Code Smells in ROS Code

In the General forum, @tareq97 asked me to share some dubious code patterns (code smells?) I have observed over the years in various ROS projects. He is working on a static analysis tool, and adding checks for such patterns would be a nice addition to his tool.

I thought such a discussion would fit better in the QA forum, and so I will share here a small list of code patterns along with my reasoning for finding them questionable. Some of them are found in public repositories, but I will refrain from citing the sources (blaming, or shaming), unless asked to. Feel free to tell me whether you agree or disagree with my assessment, as well as adding code patterns you have observed yourself.


Pattern: Creating one thread to process callbacks, while the main thread stays idle.
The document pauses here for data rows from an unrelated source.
# The melt: density, structure, diffusion, conductivity and viscosity: TaTlRuO5, polymorph S9

The nominal charges in TaTlRuO5 are Ta +5, Tl +1, Ru +4 and O -2.

Classical molecular dynamics of the melt in a learned interatomic potential, with diffusion from mean squared displacements and viscosity from the Green–Kubo relation. A melt has no memory of a polymorph, so this holds for the composition. The box holds 256 atoms for 82 ps, so the melt cannot part into two liquids or lose a gas as a real one might, and diffusion in so small a box is somewhat too slow. The nuclei are classical, and the potential has no explicit electrons.

A box of 256 atoms was melted at 2400 K and drawn out into a cube. Copies were run at 1.05, 1.2 and 1.35 times 1600 K, from which a slab of polymorph S9 showed signs of melting beside its melt in the runs on the crystal. The melting point may lie well below that. Each settled for 12 ps and was measured for 20 ps at zero pressure, and then ran for 50 ps at its mean volume with a weak thermostat. The time step was 2 fs.

A run is left out if it swelled to over 2.5 times the volume of the crystal at rest, as when something boils off, or if its volume drifted steadily by over 6% from the first three tenths of the measured stretch to the last three. So is any run hotter than one that swelled.

| T (K) | Volume over the crystal's | Drift (%) | Kept |
| --- | --- | --- | --- |
| 1680 | 1.52 ± 0.02 | 0.2 | yes |
| 1920 | 1.66 ± 0.06 | 9.6 | no |
| 2160 | 1.69 ± 0.04 | -4.8 | no |

## Density and heat capacity

The enthalpy is measured from the crystal at rest, whose volume is 11.76 Å³ per atom. Errors are from five blocks, and are doubled, since a melt's blocks are correlated. The density is 1.66054 × 70.799/V, where 70.799 is the mean atomic mass.

| T set (K) | T found (K) | Enthalpy (meV/atom) | V (Å³/atom) | Density (g/cm³) |
| --- | --- | --- | --- | --- |
| 1680 | 1640 | 628.6 ± 6.9 | 17.83 ± 0.22 | 6.593 ± 0.082 |

A melt that is still settling, or boiling, shows a drift. These are successive tenths of each measured stretch, as the enthalpy and V.

| Tenth | 1680 K |
| --- | --- |
| 1 | 628.7, 17.93 |
| 2 | 644.3, 18.10 |
| 3 | 625.1, 17.89 |
| 4 | 614.7, 17.86 |
| 5 | 627.0, 17.58 |
| 6 | 617.6, 17.34 |
| 7 | 616.6, 17.56 |
| 8 | 639.4, 17.89 |
| 9 | 633.3, 18.00 |
| 10 | 639.7, 18.17 |

## Structure

g(r) is the density of one element's atoms at a distance r from another's, over their mean density. It was gathered in steps of 0.05 Å, and is printed in steps of 0.1 Å from the first that isn't empty.

At 1680 K:

| r (Å) | O–O | O–Ru | O–Ta | O–Tl | Ru–Ru | Ru–Ta | Ru–Tl | Ta–Ta | Ta–Tl | Tl–Tl |
| --- | --- | --- | --- | --- | --- | --- | --- | --- | --- | --- |
| 1.55 | 0 | 0.07 | 0 | 0 | 0 | 0 | 0 | 0 | 0 | 0 |
| 1.65 | 0 | 1.20 | 0.32 | 0 | 0 | 0 | 0 | 0 | 0 | 0 |
| 1.75 | 0 | 3.81 | 3.45 | 0 | 0 | 0 | 0 | 0 | 0 | 0 |
| 1.85 | 0 | 5.93 | 7.84 | 0 | 0 | 0 | 0 | 0 | 0 | 0 |
| 1.95 | 0 | 6.53 | 8.08 | 0 | 0 | 0 | 0 | 0 | 0 | 0 |
| 2.05 | 0.01 | 4.97 | 5.34 | 0.06 | 0.01 | 0 | 0 | 0 | 0 | 0 |
| 2.15 | 0.05 | 2.77 | 2.93 | 0.23 | 0.11 | 0 | 0 | 0 | 0 | 0 |
| 2.25 | 0.23 | 1.40 | 1.52 | 0.55 | 0.35 | 0 | 0 | 0 | 0 | 0 |
| 2.35 | 0.61 | 0.73 | 0.78 | 0.91 | 0.64 | 0 | 0 | 0 | 0 | 0 |
| 2.45 | 1.18 | 0.41 | 0.44 | 1.19 | 1.28 | 0.01 | 0 | 0 | 0 | 0 |
| 2.55 | 1.75 | 0.27 | 0.29 | 1.35 | 2.10 | 0.07 | 0.03 | 0 | 0 | 0 |
| 2.65 | 2.19 | 0.23 | 0.21 | 1.42 | 2.13 | 0.16 | 0.07 | 0 | 0 | 0.02 |
| 2.75 | 2.43 | 0.22 | 0.18 | 1.38 | 2.29 | 0.33 | 0.11 | 0.02 | 0 | 0.04 |
| 2.85 | 2.46 | 0.24 | 0.18 | 1.35 | 2.26 | 0.65 | 0.20 | 0.14 | 0 | 0.16 |
| 2.95 | 2.30 | 0.33 | 0.19 | 1.23 | 2.43 | 1.00 | 0.25 | 0.74 | 0.04 | 0.29 |
| 3.05 | 1.94 | 0.39 | 0.22 | 1.19 | 2.64 | 1.48 | 0.47 | 1.51 | 0.10 | 0.54 |
| 3.15 | 1.58 | 0.46 | 0.29 | 1.07 | 2.70 | 1.43 | 0.64 | 2.52 | 0.19 | 0.77 |
| 3.25 | 1.25 | 0.57 | 0.37 | 1.05 | 2.40 | 1.52 | 0.93 | 2.57 | 0.46 | 0.93 |
| 3.35 | 1.01 | 0.68 | 0.49 | 0.96 | 2.06 | 1.49 | 1.10 | 2.74 | 0.69 | 1.11 |
| 3.45 | 0.83 | 0.77 | 0.58 | 0.97 | 2.09 | 1.45 | 1.46 | 2.73 | 1.12 | 1.23 |
| 3.55 | 0.72 | 0.83 | 0.72 | 0.92 | 1.92 | 1.60 | 1.59 | 3.02 | 1.46 | 1.16 |
| 3.65 | 0.72 | 0.88 | 0.80 | 0.86 | 1.64 | 1.63 | 1.70 | 3.43 | 1.52 | 1.34 |
| 3.75 | 0.78 | 0.98 | 0.94 | 0.86 | 1.33 | 1.53 | 1.72 | 3.39 | 1.76 | 1.33 |
| 3.85 | 0.83 | 1.02 | 1.05 | 0.87 | 1.15 | 1.17 | 1.85 | 2.47 | 1.94 | 1.35 |
| 3.95 | 0.84 | 1.09 | 1.11 | 0.86 | 0.85 | 0.93 | 1.79 | 1.72 | 1.94 | 1.27 |
| 4.05 | 0.80 | 1.16 | 1.19 | 0.87 | 0.69 | 0.70 | 1.67 | 1.11 | 1.97 | 1.37 |
| 4.15 | 0.73 | 1.19 | 1.28 | 0.86 | 0.50 | 0.47 | 1.60 | 0.64 | 1.81 | 1.37 |
| 4.25 | 0.70 | 1.23 | 1.42 | 0.89 | 0.51 | 0.50 | 1.54 | 0.56 | 1.58 | 1.28 |
| 4.35 | 0.68 | 1.33 | 1.45 | 0.89 | 0.51 | 0.46 | 1.48 | 0.48 | 1.49 | 1.16 |
| 4.45 | 0.70 | 1.32 | 1.53 | 0.95 | 0.46 | 0.42 | 1.40 | 0.47 | 1.35 | 1.05 |
| 4.55 | 0.75 | 1.29 | 1.45 | 1.00 | 0.53 | 0.50 | 1.30 | 0.49 | 1.17 | 1.08 |
| 4.65 | 0.81 | 1.21 | 1.40 | 0.99 | 0.56 | 0.54 | 1.16 | 0.51 | 1.17 | 1.07 |
| 4.75 | 0.89 | 1.13 | 1.28 | 1.10 | 0.69 | 0.54 | 1.07 | 0.56 | 1.09 | 0.99 |
| 4.85 | 0.96 | 1.02 | 1.18 | 1.08 | 0.75 | 0.60 | 1.01 | 0.54 | 0.88 | 0.95 |
| 4.95 | 1.05 | 0.95 | 1.06 | 1.18 | 0.76 | 0.68 | 1.06 | 0.61 | 0.91 | 0.89 |
| 5.05 | 1.10 | 0.85 | 0.94 | 1.18 | 0.92 | 0.70 | 0.95 | 0.70 | 0.87 | 0.87 |
| 5.15 | 1.14 | 0.82 | 0.88 | 1.19 | 0.86 | 0.75 | 0.88 | 0.80 | 0.85 | 0.90 |
| 5.25 | 1.19 | 0.80 | 0.83 | 1.19 | 0.95 | 0.87 | 0.95 | 0.85 | 0.79 | 0.83 |
| 5.35 | 1.19 | 0.77 | 0.78 | 1.19 | 1.01 | 0.89 | 0.87 | 0.87 | 0.71 | 0.77 |
| 5.45 | 1.18 | 0.77 | 0.78 | 1.14 | 1.03 | 0.96 | 0.92 | 1.04 | 0.81 | 0.80 |
| 5.55 | 1.16 | 0.76 | 0.82 | 1.15 | 1.01 | 0.96 | 0.91 | 1.02 | 0.82 | 0.81 |
| 5.65 | 1.10 | 0.78 | 0.82 | 1.11 | 1.06 | 1.00 | 0.92 | 1.05 | 0.80 | 0.76 |
| 5.75 | 1.08 | 0.81 | 0.80 | 1.08 | 0.97 | 1.01 | 0.91 | 1.12 | 0.81 | 0.78 |
| 5.85 | 1.03 | 0.82 | 0.81 | 1.08 | 1.05 | 1.03 | 0.98 | 1.13 | 0.83 | 0.74 |
| 5.95 | 0.98 | 0.85 | 0.83 | 1.02 | 1.00 | 1.07 | 0.94 | 1.18 | 0.89 | 0.83 |

The radial distribution of each pair of elements in molten TaTlRuO5, at 1680 K.

The number of neighbours is the integral of 4πr²ρ g(r) out to the minimum after the first peak, on the finer steps. A peak under 0.8 doesn't count, and a pair is left out unless g(r), smoothed, then falls to under 1 and under 0.6 of the peak within the range gathered.

| T (K) | Pair | Peak (Å) | Height | Minimum (Å) | Of the second round the first | Of the first round the second |
| --- | --- | --- | --- | --- | --- | --- |
| 1680 | O–O | 2.83 | 2.5 | 4.40 | 11.97 | 11.97 |
| 1680 | O–Ru | 1.93 | 6.7 | 2.75 | 0.98 | 4.92 |
| 1680 | O–Ta | 1.88 | 8.6 | 2.85 | 1.10 | 5.51 |
| 1680 | Ru–Ru | 3.12 | 2.7 | 4.45 | 3.18 | 3.18 |
| 1680 | Ru–Ta | 3.68 | 1.7 | 4.45 | 2.05 | 2.05 |
| 1680 | Ru–Tl | 3.83 | 1.9 | 5.35 | 4.65 | 4.65 |
| 1680 | Ta–Ta | 3.73 | 3.5 | 4.50 | 3.43 | 3.43 |
| 1680 | Ta–Tl | 3.93 | 2.0 | 5.35 | 4.33 | 4.33 |
| 1680 | Tl–Tl | 3.78 | 1.4 | 5.85 | 5.04 | 5.04 |

## Diffusion

The mean squared displacement of O, in Å²:

| Time (ps) | 1680 K |
| --- | --- |
| 0.1 | 0.43 |
| 0.2 | 0.69 |
| 0.3 | 0.90 |
| 0.4 | 1.08 |
| 0.7 | 1.53 |
| 1.2 | 2.14 |
| 1.9 | 2.88 |
| 3.1 | 4.09 |
| 5.0 | 5.91 |
| 7.5 | 8.26 |
| 10.0 | 10.56 |
| 12.5 | 12.66 |
| 15.0 | 14.81 |
| 17.5 | 16.43 |
| 20.0 | 18.54 |

The mean squared displacement of Ru, in Å²:

| Time (ps) | 1680 K |
| --- | --- |
| 0.1 | 0.21 |
| 0.2 | 0.43 |
| 0.3 | 0.59 |
| 0.4 | 0.73 |
| 0.7 | 1.09 |
| 1.2 | 1.60 |
| 1.9 | 2.19 |
| 3.1 | 3.16 |
| 5.0 | 4.53 |
| 7.5 | 6.38 |
| 10.0 | 8.07 |
| 12.5 | 9.68 |
| 15.0 | 10.86 |
| 17.5 | 12.43 |
| 20.0 | 13.01 |

The mean squared displacement of Ta, in Å²:

| Time (ps) | 1680 K |
| --- | --- |
| 0.1 | 0.13 |
| 0.2 | 0.28 |
| 0.3 | 0.38 |
| 0.4 | 0.47 |
| 0.7 | 0.67 |
| 1.2 | 0.93 |
| 1.9 | 1.25 |
| 3.1 | 1.81 |
| 5.0 | 2.66 |
| 7.5 | 3.78 |
| 10.0 | 4.81 |
| 12.5 | 5.94 |
| 15.0 | 6.63 |
| 17.5 | 7.45 |
| 20.0 | 8.15 |

The mean squared displacement of Tl, in Å²:

| Time (ps) | 1680 K |
| --- | --- |
| 0.1 | 0.19 |
| 0.2 | 0.64 |
| 0.3 | 1.18 |
| 0.4 | 1.68 |
| 0.7 | 2.81 |
| 1.2 | 4.11 |
| 1.9 | 5.63 |
| 3.1 | 8.22 |
| 5.0 | 12.40 |
| 7.5 | 17.81 |
| 10.0 | 22.91 |
| 12.5 | 28.44 |
| 15.0 | 33.43 |
| 17.5 | 38.69 |
| 20.0 | 42.61 |

D is a sixth of the slope between a tenth and four tenths of the run, with an error from resampling the atoms. The table has it in 10⁻⁵ cm²/s, which is a tenth of an Å²/ps.

| Element | 1680 K |
| --- | --- |
| O | 1.39 ± 0.10 |
| Ru | 0.96 ± 0.14 |
| Ta | 0.61 ± 0.07 |
| Tl | 3.40 ± 0.54 |

## Ionic conductivity

If the ions moved independently with their nominal charges, σ would be Σ N q² D / (V kT), which is 16.02 S/cm when q is in e, D in Å²/ps, V in Å³ and kT in eV. At 1680 K that is 16.02 × (160 × 2² × 0.1393 + 32 × 4² × 0.0961 + 32 × 5² × 0.0610 + 32 × 1² × 0.3403)/(4565 × 0.1448) = 4.80 S/cm. Ions that are bound in a complex move together and carry less. So the second value uses the growth of the squared total dipole, Σ q r, between 1 and 3 ps, in the place of 6 t Σ N q² D. Its error is from five blocks.

| T (K) | Independent (S/cm) | Dipole's growth over 6 t V (e²/Å ps) | Together (S/cm) |
| --- | --- | --- | --- |
| 1680 | 4.80 ± 0.27 | 1.51e-2 ± 1.17e-3 | 1.67 ± 0.13 |

## Viscosity

The viscosity is V/kT times the integral of a shear stress's correlation with itself. Five independent shear stresses were followed, each in two halves of the run, and the error is the standard error of those ten. The table has the integral in mPa s against its upper limit.

| Limit (ps) | 1680 K |
| --- | --- |
| 0.2 | 2.31 ± 0.15 |
| 0.4 | 2.93 ± 0.20 |
| 0.6 | 3.31 ± 0.24 |
| 0.8 | 3.80 ± 0.33 |
| 1.0 | 4.22 ± 0.44 |
| 1.2 | 4.60 ± 0.58 |
| 1.4 | 5.01 ± 0.70 |
| 1.6 | 5.40 ± 0.79 |
| 1.8 | 5.79 ± 0.88 |
| 2.0 | 6.21 ± 0.96 |
| 2.2 | 6.38 ± 1.09 |
| 2.4 | 6.45 ± 1.21 |
| 2.6 | 6.63 ± 1.32 |
| 2.8 | 6.79 ± 1.38 |
| 3.0 | 6.77 ± 1.44 |
| 3.2 | 6.82 ± 1.50 |
| 3.4 | 6.84 ± 1.52 |
| 3.6 | 6.83 ± 1.53 |
| 3.8 | 6.91 ± 1.55 |
| 4.0 | 6.92 ± 1.59 |

Each element's diffusion coefficient in molten TaTlRuO5 at the one temperature that was kept (left), and the Green–Kubo integral of its shear stress with its standard error (right). Its noise grows with the limit, so a viscosity is read from the first stretch that rises by under 15%, if there is one, and leaves out any later drift.

Noise grows with the limit, so the value taken is the mean over the first stretch, from 0.6, 1, 1.4 or 2 ps to twice that, in which the integral rises by under 15%. Half that stretch's change is added to its error in quadrature. Failing such a stretch the last is used, and gives only a lower limit if the rise is larger than the error. At 1680 K it is 6.69 ± 1.42 mPa s, from 2 to 4 ps.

ros::AsyncSpinner spinner(1);
spinner.start();
while (!gShutdownRequest) { ros::Duration(0.05).sleep(); }

Reasoning: Why create a new thread? Seems like a remnant from code refactoring. This pattern can be replaced with:

ros::spin();

Pattern: Using a Rate object just to receive callbacks.

ros::Rate r(100);
while (ros::ok()) {
  ros::spinOnce();
  r.sleep();
}

Reasoning: This is only justifiable if one wants to limit the rate at which callbacks are processed by some degree, at the risk of possibly dropping some messages. This pattern can be replaced with:

ros::spin();

Pattern: Calling spinOnce at the end of the loop.

  while (ros::ok())
  {
    /** ... */
    chatter_pub.publish(msg);
    ros::spinOnce();
    loop_rate.sleep();
  }

Reasoning: If the published message is based on the received data, spinOnce should be called at the start of the loop, so that the newest data is processed as fast as possible.


Pattern: One thread processes callbacks, another publishes messages. They share internal state, but lack thread synchronization.

void MyClass::onInit() {
  update_thread_.start(&MyClass::update, *this);
}

void MyClass::topicCB(const std_msgs::Int8ConstPtr msg) {
  var1_ = ...
  var2_ = ...
}

void MyClass::update() {
  ros::Rate spin_rate(10);
  while (!shutdown_requested_ && ros::ok()) {
    if (var1_ || var2_) { ... }
    spin_rate.sleep();
  }
}

Reasoning: Lack of thread synchronization means that variable updates on one thread might not be visible to the other thread. That is, updates to var1_ or var2_ in topicCB() might never make it to the thread that runs update().

18 Likes

I love this pattern of discussion. We should write a book, “Learn ROS by Doing it the Wrong Way First.”

I made this slide for a talk a few weeks back. The intended audience was SREs / ops people so it addresses deployment patterns in production. I wanted the audience to be on the look out for non-standard ways of using ROS. Like the slide says, these aren’t forbidden or wrong, they are just things I would ask questions about if I saw them in production.

7 Likes

I’ve thought about this, it could be the anti-pattern version of Guidelines on how to architect ROS-based systems .

3 Likes

Interesting! Well spotted @afsantos !
By the way, we just finished to extend the original “guidelines paper” into a journal paper containing the description of ALL 47 guidelines. I will come back on this somewhere next week.

4 Likes

I think it would also be helpful to talk about this kind of thing in the context of ROS2. There are a few patterns which appear in the demos and example packages (and which are therefore implicitly endorsed) that can cause problems down the road. As an example:


ROS2 (Anti-)Pattern: Using spin_until_future_complete (which is used in many places, such as the minimal_client rclcpp example):

  auto request = std::make_shared<AddTwoInts::Request>();
  request->a = 41;
  request->b = 1;
  auto result_future = client->async_send_request(request);
  if (rclcpp::spin_until_future_complete(node, result_future) !=
    rclcpp::FutureReturnCode::SUCCESS)
  {
    RCLCPP_ERROR(node->get_logger(), "service call failed :(");
    return 1;
  }
  auto result = result_future.get();

Reasoning: It is not possible to call spin_until_future_complete from a callback which is being handled by an executor. If you’ve written some portable function that uses it, it may fail depending on the architecture of the node that is using it!

Also, if you’re able to use spin_until_future_complete in your node, then you have intermingled the custom functionality of your node with the scope of the node’s executor. This will make it much more difficult to structure the node so it is composable as a Component.

I’ve been using the future returned by the rclcpp service client’s async_send_request function to help wait until the service has finished, though this requires manual setup of callback groups and a MultithreadedExecutor to let the node get the service result response in a different thread.

7 Likes

I think having a collection of anti-patterns/code smells of some sort (book, repo, thread…) would be a great! Having some of these patterns checked by static analysis would be even greater!

1 Like

Using spin_until_future_complete

This could be considered an anti-pattern in itself, since, in its current form, the function should actually be called spin_until_future_complete_and_then_some, where “then_some” may be rounding up to 1 second (that happens with FastRTPS at least, I surmise this may be middleware specific) or something else.